#### Exercise directions
Please transcribe the listing in its entirety, character for character.

#### Information shown
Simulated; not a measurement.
{"formula": "Er2GeI2", "space_group": "P-3m1", "property": "Bader charges", "method": {"name": "r²SCAN+rVV10, with Bader's analysis of the density", "program": "our DFT code", "known_error": "In our tests on ten compounds of lanthanides with 4f in the core, our DFT code's charge on the lanthanide was 0.03 to 0.08 e higher than VASP's, and no other element's differed by more."}, "notes": ["A Bader charge is not an oxidation state: in a salt it's usually smaller, and in an alloy it also counts how the atoms share the space.", "Our own script averages the atoms' charges, and gives any maximum of the density on a bond between two like atoms of a non-metal or metalloid to those atoms.", "The values leave out spin–orbit coupling.", "The remaining notes are on the crystal's structure and ground state.", "Er is calculated as trivalent, with its 4f electrons held in the core, so their moment and levels are left out. Its PAW file is pslibrary's, regenerated with an added f projector that was set by agreement with VASP.", "With spin–orbit coupling a gap in r²SCAN+rVV10 is usually too narrow, so it needn't be nearer the real one than the gap without.", "The ground state's values with spin–orbit coupling are our DFT code's without it, plus the changes that VASP finds in r²SCAN, since our DFT code can't add it with our PAW files that hold 4f electrons in the core."], "caution": "The crystal's structure or ground state is in some doubt; see the notes after the results.", "values": {"mean_charges_e": {"Er": 1.71, "Ge": -2.03, "I": -0.69}, "mean_basin_volumes_Å3": {"Er": 16.8, "Ge": 33.3, "I": 45.3}}, "structure": {"cell": {"a": 4.164, "c": 10.505}, "sites": [["Er", "2d", "1/3", "2/3", 0.1449], ["Ge", "1a", 0, 0, 0], ["I", "2d", "1/3", "2/3", 0.6663]], "relaxed_in": "r²SCAN+rVV10", "starting_structure": "a calculated one from the Alexandria database"}, "ground_state": {"method": "r²SCAN+rVV10", "program": "our DFT code", "energy_above_hull_meV_per_atom": 0, "magnetic_order_without_4f_moments": "none"}, "notes_on_the_results": {"notes": ["The remaining notes are on the crystal's structure and ground state.", "The ground state's band edges weren't searched for again with spin–orbit coupling, so its gap with that may be too wide.", "In r²SCAN+rVV10, a gap as narrow as this crystal's is often half the real one, or less."]}, "run_times": {"this_property": ["Our DFT code, r²SCAN+rVV10 single point with Bader charges (5 atoms, 243 k-points): 18 s on 4 vCPUs (Intel Xeon)."]}}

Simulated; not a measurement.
{"formula": "SrCO3", "space_group": "Pnma", "property": "the elastic constants, and the bulk, shear and Young's moduli", "method": {"name": "small strains, starting from the crystal as relaxed in r²SCAN+rVV10", "program": "our DFT code", "run_in": "r²SCAN+rVV10", "as_run": ["Our DFT code strained the relaxed crystal, in r²SCAN+rVV10."], "by_quantity": ["bulk modulus: r²SCAN+rVV10, Hill's mean"], "in_general": "The cell is strained slightly along each independent direction, its atoms are relaxed, and the elastic constants are read from the stresses, in the ground state's own method and magnetic order. The moduli are Hill's means for a dense polycrystal at 0 K. They say how a perfect crystal gives at first, and nothing of when it yields or breaks. Our DFT code, VASP or ABINIT gives the forces and stresses, and our own scripts fit the constants to them. Outside our DFT code they also relax the atoms, and they correct VASP's stress for its cutoff."}, "notes": ["Our DFT code strained the relaxed crystal, in r²SCAN+rVV10."], "structure": {"cell": {"a": 5.915, "b": 5.099, "c": 8.399}, "sites": [["Sr", "4c", 0.2431, 0.25, 0.0836], ["C", "4c", 0.0894, 0.25, 0.7413], ["O", "4c", 0.0995, 0.25, 0.5884], ["O", "8d", 0.0897, 0.0315, 0.8184]], "relaxed_in": "r²SCAN+rVV10", "starting_structure": "a measured one from the Crystallography Open Database"}, "values": {"bulk_modulus_in_GPa": 69, "shear_modulus_in_GPa": 34, "Young's_modulus_in_GPa": 88}, "notes_on_the_results": {"notes": ["Elastic constants in GPa (atoms relaxed under strains of about 1%, x along a and y in the plane of a and b): C₁₁ = 79.2, C₁₂ = 36.9, C₁₃ = 49.0, C₂₂ = 165, C₂₃ = 61.6, C₃₃ = 114, C₄₄ = 41.1, C₅₅ = 37.9, C₆₆ = 29.8.", "A polycrystal, by Hill's mean: bulk modulus 68.9 GPa, shear modulus 34.4 GPa, Young's modulus 88.4 GPa, Poisson's ratio 0.29."]}, "run_times": {"this_calculation": ["Our DFT code, r²SCAN+rVV10 relaxation in a fixed cell for the elastic constants, 7 runs (20 atoms, 72 k-points): from 8 s (2 steps) to 60 s (8 steps) on 16 vCPUs, summing to 3.7 min."]}}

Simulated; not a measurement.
{"formula": "Y3IrSn", "space_group": "Cmcm", "property": "plasma frequency and Fermi velocity", "method": {"name": "r²SCAN", "program": "The DFT code and BoltzTraP2 26.3.1", "known_error": "In our tests on 28 metals, its plasma frequencies missed the measured ones by 13% in the median and were mostly too high, most of all in the magnets Fe and FeSn, at 1.7 and 2.6 times the measured."}, "notes": ["BoltzTraP2 interpolated the bands from 2502 irreducible k-points. The sums over the Fermi surface are at 300 K, without spin–orbit coupling. The plasma frequency is Drude's, unscreened. All electrons are taken to have one mean free path λ, which isn't calculated. Correlations that make electrons heavier are left out."], "structure": {"cell": {"a": 4.436, "b": 11.89, "c": 10.276}, "sites": [["Y", "4c", 0, 0.078, 0.25], ["Y", "8f", 0, 0.3593, 0.0512], ["Ir", "4a", 0, 0, 0], ["Sn", "4c", 0, 0.7683, 0.25]], "relaxed_in": "r²SCAN", "starting_structure": "a calculated one from the Alexandria database"}, "values": {"plasma_frequency_eV": 2.68, "rms_fermi_velocity_1e5_m_per_s": 3.01, "resistivity_times_mean_free_path_1e-16_ohm_m2": 22.5, "lowest_plasma_frequency_eV": 2.55, "highest_plasma_frequency_eV": 2.91, "resistivity_times_mean_free_path_along_best_axis_1e-16_ohm_m2": 19.4, "resistivity_times_mean_free_path_along_worst_axis_1e-16_ohm_m2": 26.4}, "ground_state": {"method": "r²SCAN", "program": "dft", "energy_above_hull_meV_per_atom": 101, "magnetic_order": "none"}, "notes_on_the_results": {"notes": ["The plasma frequency is 2.91 eV along c, 2.57 along a and 2.55 along b, with a root mean square of 2.68. On their own k-mesh, these sums have 0.82 states per eV and atom at the Fermi level.", "The resistivity times λ is 19.4 × 10⁻¹⁶ Ω m² along c, 22.8 along a and 26.4 along b, with a harmonic mean of 22.5."]}, "run_times": {"this_property": ["r²SCAN single point with band energies, 10 runs (10 atoms, 160 k-points): from 7 s (bands at 66 k-points) to 40 s (bands at 875 k-points) on 16 vCPUs, summing to 3.7 min.", "BoltzTraP2, band interpolation and Boltzmann transport, 5 runs (10 atoms, 5 bands): from 3 s (66 irreducible k-points) to 31 s (2,502 irreducible k-points) on 4 vCPUs (AMD EPYC), summing to 49 s.", "Together these used 62 vCPU-minutes."]}}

#### Answer box
Simulated; not a measurement.
{"formula": "Er2GeI2", "space_group": "P-3m1", "property": "Bader charges", "method": {"name": "r²SCAN+rVV10, with Bader's analysis of the density", "program": "our DFT code", "known_error": "In our tests on ten compounds of lanthanides with 4f in the core, our DFT code's charge on the lanthanide was 0.03 to 0.08 e higher than VASP's, and no other element's differed by more."}, "notes": ["A Bader charge is not an oxidation state: in a salt it's usually smaller, and in an alloy it also counts how the atoms share the space.", "Our own script averages the atoms' charges, and gives any maximum of the density on a bond between two like atoms of a non-metal or metalloid to those atoms.", "The values leave out spin–orbit coupling.", "The remaining notes are on the crystal's structure and ground state.", "Er is calculated as trivalent, with its 4f electrons held in the core, so their moment and levels are left out. Its PAW file is pslibrary's, regenerated with an added f projector that was set by agreement with VASP.", "With spin–orbit coupling a gap in r²SCAN+rVV10 is usually too narrow, so it needn't be nearer the real one than the gap without.", "The ground state's values with spin–orbit coupling are our DFT code's without it, plus the changes that VASP finds in r²SCAN, since our DFT code can't add it with our PAW files that hold 4f electrons in the core."], "caution": "The crystal's structure or ground state is in some doubt; see the notes after the results.", "values": {"mean_charges_e": {"Er": 1.71, "Ge": -2.03, "I": -0.69}, "mean_basin_volumes_Å3": {"Er": 16.8, "Ge": 33.3, "I": 45.3}}, "structure": {"cell": {"a": 4.164, "c": 10.505}, "sites": [["Er", "2d", "1/3", "2/3", 0.1449], ["Ge", "1a", 0, 0, 0], ["I", "2d", "1/3", "2/3", 0.6663]], "relaxed_in": "r²SCAN+rVV10", "starting_structure": "a calculated one from the Alexandria database"}, "ground_state": {"method": "r²SCAN+rVV10", "program": "our DFT code", "energy_above_hull_meV_per_atom": 0, "magnetic_order_without_4f_moments": "none"}, "notes_on_the_results": {"notes": ["The remaining notes are on the crystal's structure and ground state.", "The ground state's band edges weren't searched for again with spin–orbit coupling, so its gap with that may be too wide.", "In r²SCAN+rVV10, a gap as narrow as this crystal's is often half the real one, or less."]}, "run_times": {"this_property": ["Our DFT code, r²SCAN+rVV10 single point with Bader charges (5 atoms, 243 k-points): 18 s on 4 vCPUs (Intel Xeon)."]}}

Simulated; not a measurement.
{"formula": "SrCO3", "space_group": "Pnma", "property": "the elastic constants, and the bulk, shear and Young's moduli", "method": {"name": "small strains, starting from the crystal as relaxed in r²SCAN+rVV10", "program": "our DFT code", "run_in": "r²SCAN+rVV10", "as_run": ["Our DFT code strained the relaxed crystal, in r²SCAN+rVV10."], "by_quantity": ["bulk modulus: r²SCAN+rVV10, Hill's mean"], "in_general": "The cell is strained slightly along each independent direction, its atoms are relaxed, and the elastic constants are read from the stresses, in the ground state's own method and magnetic order. The moduli are Hill's means for a dense polycrystal at 0 K. They say how a perfect crystal gives at first, and nothing of when it yields or breaks. Our DFT code, VASP or ABINIT gives the forces and stresses, and our own scripts fit the constants to them. Outside our DFT code they also relax the atoms, and they correct VASP's stress for its cutoff."}, "notes": ["Our DFT code strained the relaxed crystal, in r²SCAN+rVV10."], "structure": {"cell": {"a": 5.915, "b": 5.099, "c": 8.399}, "sites": [["Sr", "4c", 0.2431, 0.25, 0.0836], ["C", "4c", 0.0894, 0.25, 0.7413], ["O", "4c", 0.0995, 0.25, 0.5884], ["O", "8d", 0.0897, 0.0315, 0.8184]], "relaxed_in": "r²SCAN+rVV10", "starting_structure": "a measured one from the Crystallography Open Database"}, "values": {"bulk_modulus_in_GPa": 69, "shear_modulus_in_GPa": 34, "Young's_modulus_in_GPa": 88}, "notes_on_the_results": {"notes": ["Elastic constants in GPa (atoms relaxed under strains of about 1%, x along a and y in the plane of a and b): C₁₁ = 79.2, C₁₂ = 36.9, C₁₃ = 49.0, C₂₂ = 165, C₂₃ = 61.6, C₃₃ = 114, C₄₄ = 41.1, C₅₅ = 37.9, C₆₆ = 29.8.", "A polycrystal, by Hill's mean: bulk modulus 68.9 GPa, shear modulus 34.4 GPa, Young's modulus 88.4 GPa, Poisson's ratio 0.29."]}, "run_times": {"this_calculation": ["Our DFT code, r²SCAN+rVV10 relaxation in a fixed cell for the elastic constants, 7 runs (20 atoms, 72 k-points): from 8 s (2 steps) to 60 s (8 steps) on 16 vCPUs, summing to 3.7 min."]}}

Simulated; not a measurement.
{"formula": "Y3IrSn", "space_group": "Cmcm", "property": "plasma frequency and Fermi velocity", "method": {"name": "r²SCAN", "program": "The DFT code and BoltzTraP2 26.3.1", "known_error": "In our tests on 28 metals, its plasma frequencies missed the measured ones by 13% in the median and were mostly too high, most of all in the magnets Fe and FeSn, at 1.7 and 2.6 times the measured."}, "notes": ["BoltzTraP2 interpolated the bands from 2502 irreducible k-points. The sums over the Fermi surface are at 300 K, without spin–orbit coupling. The plasma frequency is Drude's, unscreened. All electrons are taken to have one mean free path λ, which isn't calculated. Correlations that make electrons heavier are left out."], "structure": {"cell": {"a": 4.436, "b": 11.89, "c": 10.276}, "sites": [["Y", "4c", 0, 0.078, 0.25], ["Y", "8f", 0, 0.3593, 0.0512], ["Ir", "4a", 0, 0, 0], ["Sn", "4c", 0, 0.7683, 0.25]], "relaxed_in": "r²SCAN", "starting_structure": "a calculated one from the Alexandria database"}, "values": {"plasma_frequency_eV": 2.68, "rms_fermi_velocity_1e5_m_per_s": 3.01, "resistivity_times_mean_free_path_1e-16_ohm_m2": 22.5, "lowest_plasma_frequency_eV": 2.55, "highest_plasma_frequency_eV": 2.91, "resistivity_times_mean_free_path_along_best_axis_1e-16_ohm_m2": 19.4, "resistivity_times_mean_free_path_along_worst_axis_1e-16_ohm_m2": 26.4}, "ground_state": {"method": "r²SCAN", "program": "dft", "energy_above_hull_meV_per_atom": 101, "magnetic_order": "none"}, "notes_on_the_results": {"notes": ["The plasma frequency is 2.91 eV along c, 2.57 along a and 2.55 along b, with a root mean square of 2.68. On their own k-mesh, these sums have 0.82 states per eV and atom at the Fermi level.", "The resistivity times λ is 19.4 × 10⁻¹⁶ Ω m² along c, 22.8 along a and 26.4 along b, with a harmonic mean of 22.5."]}, "run_times": {"this_property": ["r²SCAN single point with band energies, 10 runs (10 atoms, 160 k-points): from 7 s (bands at 66 k-points) to 40 s (bands at 875 k-points) on 16 vCPUs, summing to 3.7 min.", "BoltzTraP2, band interpolation and Boltzmann transport, 5 runs (10 atoms, 5 bands): from 3 s (66 irreducible k-points) to 31 s (2,502 irreducible k-points) on 4 vCPUs (AMD EPYC), summing to 49 s.", "Together these used 62 vCPU-minutes."]}}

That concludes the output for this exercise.